**WHAT YOU SHOULD DO**
Copy exactly the lines of the material below, starting with the first and including the line that holds "At the r²SCAN+rVV10".

**DATASET**
| Crystal | Symmetry | Case | Theory | Remark | Hole conductivity effective mass (directional harmonic mean) [m₀] |
|---|---|---|---|---|---|
| BaAg2SiO3Se | Cmm2 | +2% biaxial strain in the (100) plane | HSE06 | doubtful | 1.097 |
crystal; symmetry; system; measured; functional; volume [Å³/atom]
Ag3PS4; Pmn21; +3.6% biaxial strain in the (001) plane; unstrained Ag3PS4 (Pmn21): volume 21.32 Å³/atom (diffraction); r2SCAN; 22.0
L21 Co₂FeAl; -; uniaxial [001] strain of +1%; -; PBE; 11.7
ScAlO₃; C2/m, monoclinic; -1.5% biaxial strain parallel to (001); unstrained ScAlO3 (Pnma): volume 9.30 Å³/atom (293 K, diffraction); LDA; 9.9
LaScTa₂O₈; Cm, monoclinic; -; -; PBEsol; 13.3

Computed values

At the DD-r²SCANH with spin-orbit coupling level, chalcopyrite AgAlS<sub>2</sub> (I-42d, No. 122) shows an excess of the least direct gap over the band gap by DD-r2SCANH of 0.00 eV.
At the GGA-PBEsol level, La<sub>11</sub>Rh<sub>4</sub>In<sub>9</sub> intermetallic (Cmmm, No. 65) (face: (1 1 0)) shows a surface energy of the lowest termination of (110) of 0.76 J/m² and a work function of the lowest termination of (110) of 2.87 eV.
At the r²SCAN level, the (111) surface of Ir2MnGa (Fm-3m) shows a work function of 4.87 eV.
At the r²SCAN+D4 level, niobium telluride (Nb<sub>2</sub>Te) (C2/m, No. 12) shows a bulk modulus of 48 GPa.
According to r²SCANh, Ge15 O48 Sr16 Zr1 (Fm-3m, No. 225) has a formation energy of -2.52 eV/atom.
According to r²SCAN, Mg<sub>6</sub>Ag<sub>3</sub>Cd intermetallic (P2<sub>1</sub>/m, No. 11) has a bulk modulus of 58 GPa.
At the r²SCAN+rVV10 level, lithium molybdenum sulfide (Li<sub>2</sub>Mo<sub>3</sub>S<sub>4</sub>) (P1, No. 1) shows a magnetic moment of 0.00 μB/atom.
At the r²SCAN level, scandium vanadium tungsten oxide (Sc<sub>8</sub>V<sub>7</sub>WO<sub>32</sub>) (P1, No. 1) (remark: the magnetic order is undecided) shows a magnetic moment of 0.00 μB/atom.
At the r²SCAN level, scandium copper antimonide (Sc<sub>5</sub>Cu<sub>2</sub>Sb) (I4/mcm, No. 140) shows an energy of the cheapest swap of two unlike atoms of 0.92 eV.
According to r²SCAN, titanium telluride (TiTe) (P6<sub>3</sub>/mmc, No. 194) (remark: the magnetic order is undecided) has a largest atomic moment of 1.33 μB, a magnetisation of 0.00 T and a size of the spin polarisation at Fermi level of 0.00 %.
According to derived from a search for surface states (r²SCAN), CuBS2 (I-42d) has a share of the crystal's semilocal gap that the face keeps of 81 %.
At the r²SCAN with independent particles and HSE06's gap, at long wavelengths level, mercury cadmium tin sulfide (Hg<sub>3</sub>Cd<sub>8</sub>SnS<sub>12</sub>) (P1, No. 1) (gap: HSE06, wavelength: 589, thickness: 500) shows a long-wave refractive index by independent particles of 2.52 and a long-wave birefringence by independent particles of 0.060.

**SOLUTION TO THIS EXERCISE**
| Crystal | Symmetry | Case | Theory | Remark | Hole conductivity effective mass (directional harmonic mean) [m₀] |
|---|---|---|---|---|---|
| BaAg2SiO3Se | Cmm2 | +2% biaxial strain in the (100) plane | HSE06 | doubtful | 1.097 |
crystal; symmetry; system; measured; functional; volume [Å³/atom]
Ag3PS4; Pmn21; +3.6% biaxial strain in the (001) plane; unstrained Ag3PS4 (Pmn21): volume 21.32 Å³/atom (diffraction); r2SCAN; 22.0
L21 Co₂FeAl; -; uniaxial [001] strain of +1%; -; PBE; 11.7
ScAlO₃; C2/m, monoclinic; -1.5% biaxial strain parallel to (001); unstrained ScAlO3 (Pnma): volume 9.30 Å³/atom (293 K, diffraction); LDA; 9.9
LaScTa₂O₈; Cm, monoclinic; -; -; PBEsol; 13.3

Computed values

At the DD-r²SCANH with spin-orbit coupling level, chalcopyrite AgAlS<sub>2</sub> (I-42d, No. 122) shows an excess of the least direct gap over the band gap by DD-r2SCANH of 0.00 eV.
At the GGA-PBEsol level, La<sub>11</sub>Rh<sub>4</sub>In<sub>9</sub> intermetallic (Cmmm, No. 65) (face: (1 1 0)) shows a surface energy of the lowest termination of (110) of 0.76 J/m² and a work function of the lowest termination of (110) of 2.87 eV.
At the r²SCAN level, the (111) surface of Ir2MnGa (Fm-3m) shows a work function of 4.87 eV.
At the r²SCAN+D4 level, niobium telluride (Nb<sub>2</sub>Te) (C2/m, No. 12) shows a bulk modulus of 48 GPa.
According to r²SCANh, Ge15 O48 Sr16 Zr1 (Fm-3m, No. 225) has a formation energy of -2.52 eV/atom.
According to r²SCAN, Mg<sub>6</sub>Ag<sub>3</sub>Cd intermetallic (P2<sub>1</sub>/m, No. 11) has a bulk modulus of 58 GPa.
At the r²SCAN+rVV10 level, lithium molybdenum sulfide (Li<sub>2</sub>Mo<sub>3</sub>S<sub>4</sub>) (P1, No. 1) shows a magnetic moment of 0.00 μB/atom.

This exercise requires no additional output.